South Korean soldiers fired warning shots shortly before noon (0300 GMT) after five North Korean soldiers crossed a boundary in the Demilitarized Zone separating the two country’s forces, South Korean military officials said.
It was unclear whether the North Korean advance was intended as a provocation, an official at South Korea’s Joint Chiefs of Staff said on condition of anonymity, citing official policy. No one was hurt, and the North Koreans retreated.
“It’s not clear whether it was intentional or whether it was to catch fish,” he said, adding that four North Koreans were unarmed, and the fifth carried a rifle.
The North Korean soldiers advanced about 30 meters (30 yards) past the Military Demarcation Line separating the two armies before retreating to their own side after South Korean forces fired about 40 warning shots, the official said.

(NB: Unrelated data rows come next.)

First-principles data

Crystal & Symmetry & System & Method & Result \\
\hline
CdZnSeS & Pmm2 & m/n superlattice, m = 3, n = 3 & DFT (PBE) & mass density 4.861 g/cm^3; average nearest-neighbor distance 2.476 Å; lattice constant a 4.091 Å; cell length b 4.108 Å; unit-cell edge length c 17.61 Å; average distance between Se and its 4 nearest neighbours 2.569 Å \\
Pt2SeSTe2 & P3m1 & 1 + 1 superlattice & PBE+D3(BJ) & mass density 9.990 g/cm^3; average nearest-neighbor distance 2.577 Å; lattice constant a 3.881 Å; unit-cell edge length c 9.639 Å; average distance between Se and its 3 nearest neighbours 2.575 Å; average distance between S and its 3 nearest neighbours 2.512 Å \\
V2TaTiC4 & P2/m & 1 + 1 superlattice & DFT (PBE) & mass density 7.980 g/cm^3; average nearest-neighbor distance 2.124 Å; lattice constant a 5.245 Å; cell length b 3.036 Å; unit-cell edge length c 5.251 Å; ∠(a, c) of the conventional cell 109.5 deg \\
HfZrS4 & P-3m1 & 4 + 4 superlattice & PBE+D3(BJ) & mass density 5.085 g/cm^3; average nearest-neighbor distance 2.546 Å; lattice constant a 3.617 Å; unit-cell edge length c 45.87 Å; average distance between Zr and its 6 nearest neighbours 2.553 Å; average distance between Hf and its 6 nearest neighbours 2.540 Å \\
BaSnAsI & Pmm2 & - & DFT (PBE) & mass density 3.736 g/cm^3; average nearest-neighbor distance 3.015 Å; lattice constant a 4.359 Å; cell length b 5.448 Å; unit-cell edge length c 8.571 Å; average distance between Sn and its 2 nearest neighbours 2.755 Å \\
Zr$_{2}$CN & P-3m1 & m/n superlattice, m = 1, n = 1 & DFT (PBEsol) & mass density 7.036 g/cm^3; average nearest-neighbor distance 2.305 Å; lattice constant a 3.211 Å; unit-cell edge length c 5.510 Å; average distance between N and its 6 nearest neighbours 2.319 Å; average distance between C and its 6 nearest neighbours 2.301 Å \\
Sc$_{2}$CdHgIn$_{2}$C$_{4}$ & P-4m2 & m/n superlattice, m = 1, n = 1 & DFT (PBE) & mass density 6.445 g/cm^3; average nearest-neighbor distance 2.412 Å; lattice constant a 3.941 Å; unit-cell edge length c 11.29 Å; average distance between Cd and its 10 nearest neighbours 2.664 Å; average distance between Hg and its 10 nearest neighbours 2.680 Å \\
Sc$_{2}$Ag$_{4}$MgAl & P4/mmm & m/n superlattice, m = 1, n = 1 & DFT (PBEsol) & mass density 6.676 g/cm^3; average nearest-neighbor distance 2.836 Å; lattice constant a 4.615 Å; unit-cell edge length c 6.687 Å; average distance between Al and its 8 nearest neighbours 2.822 Å; average distance between Mg and its 8 nearest neighbours 2.878 Å \\
ScTlS$_{2}$ & R-3m & - & DFT (PBEsol) & mass density 5.862 g/cm^3; average nearest-neighbor distance 2.714 Å; lattice constant a 3.737 Å; unit-cell edge length c 22.03 Å; average distance between S and its 3 nearest neighbours 2.577 Å \\
Sn$_{4}$SSe$_{2}$Te & Pm & - & rev-vdW-DF2 & mass density 5.821 g/cm^3; average nearest-neighbor distance 2.763 Å; lattice constant a 4.594 Å; cell length b 4.212 Å; unit-cell edge length c 11.68 Å; ∠(a, c) of the conventional cell 90.11 deg \\
CdAlGaS$_{4}$ & I-4 & m/n superlattice, m = 1, n = 1 & DFT (PBE) & mass density 3.424 g/cm^3; average nearest-neighbor distance 2.322 Å; lattice constant a 5.647 Å; unit-cell edge length c 10.26 Å; average distance between Ga and its 4 nearest neighbours 2.312 Å; average distance between Al and its 4 nearest neighbours 2.274 Å \\
PdPtGeSi & Pm & m/n superlattice, m = 2, n = 2 & DFT (PBE) & mass density 10.46 g/cm^3; average nearest-neighbor distance 2.466 Å; lattice constant a 6.157 Å; cell length b 3.629 Å; unit-cell edge length c 11.43 Å; ∠(a, c) of the conventional cell 90.03 deg \\
Nb$_{2}$CN & P-6m2 & m/n superlattice, m = 4, n = 4 & r2SCAN meta-GGA & mass density 7.851 g/cm^3; average nearest-neighbor distance 2.229 Å; lattice constant a 3.005 Å; unit-cell edge length c 22.92 Å; average distance between N and its 6 nearest neighbours 2.251 Å; average distance between C and its 6 nearest neighbours 2.249 Å \\
TiGeO$_{4}$ & I-4m2 & m/n superlattice, m = 1, n = 1 & DFT (PBEsol) & mass density 4.617 g/cm^3; average nearest-neighbor distance 1.902 Å; lattice constant a 3.701 Å; unit-cell edge length c 9.688 Å; average distance between Ge and its 6 nearest neighbours 1.898 Å; average distance between Ti and its 6 nearest neighbours 1.950 Å \\
In$_{2}$AlGaAs$_{2}$P$_{2}$ & Pmm2 & m/n superlattice, m = 2, n = 2 & DFT (PBEsol) & mass density 4.656 g/cm^3; average nearest-neighbor distance 2.450 Å; lattice constant a 4.062 Å; cell length b 4.089 Å; unit-cell edge length c 23.11 Å; average distance between Al and its 4 nearest neighbours 2.428 Å \\
TaNbSb$_{4}$ & P2/m & m/n superlattice, m = 1, n = 1 & DFT (PBEsol) & mass density 9.503 g/cm^3; average nearest-neighbor distance 2.840 Å; lattice constant a 8.297 Å; cell length b 3.628 Å; unit-cell edge length c 9.376 Å; ∠(a, c) of the conventional cell 109.6 deg \\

And that’s not the only problem:
UNITED NATIONS (Reuters) – The U.N. Security Council on Friday urged North Korea not to carry out a planned nuclear-weapon test and warned Pyongyang of unspecified consequences if it did.
The warning, in a formal statement adopted unanimously, came three days after North Korea’s announced it planned its first underground nuclear test, saying its hand had been forced by a U.S. “threat of nuclear war and sanctions.”
U.S. officials have said the reclusive state might detonate a device as early as this weekend, and a Chinese source said Pyongyang planned to carry out the test deep inside an abandoned mine.
A nuclear test would “jeopardize peace, stability and security in the region and beyond” and “bring universal condemnation by the international community,” said the Security Council statement, read at a formal meeting by Japan’s U.N. Ambassador Kenzo Oshima, this month’s council president.
It warned North Korea that a nuclear test would lead to further unspecified Security Council action “consistent with its responsibility under the Charter of the United Nations.”
The last time the UN acted against North Korea, we had a little thing called the Korean War.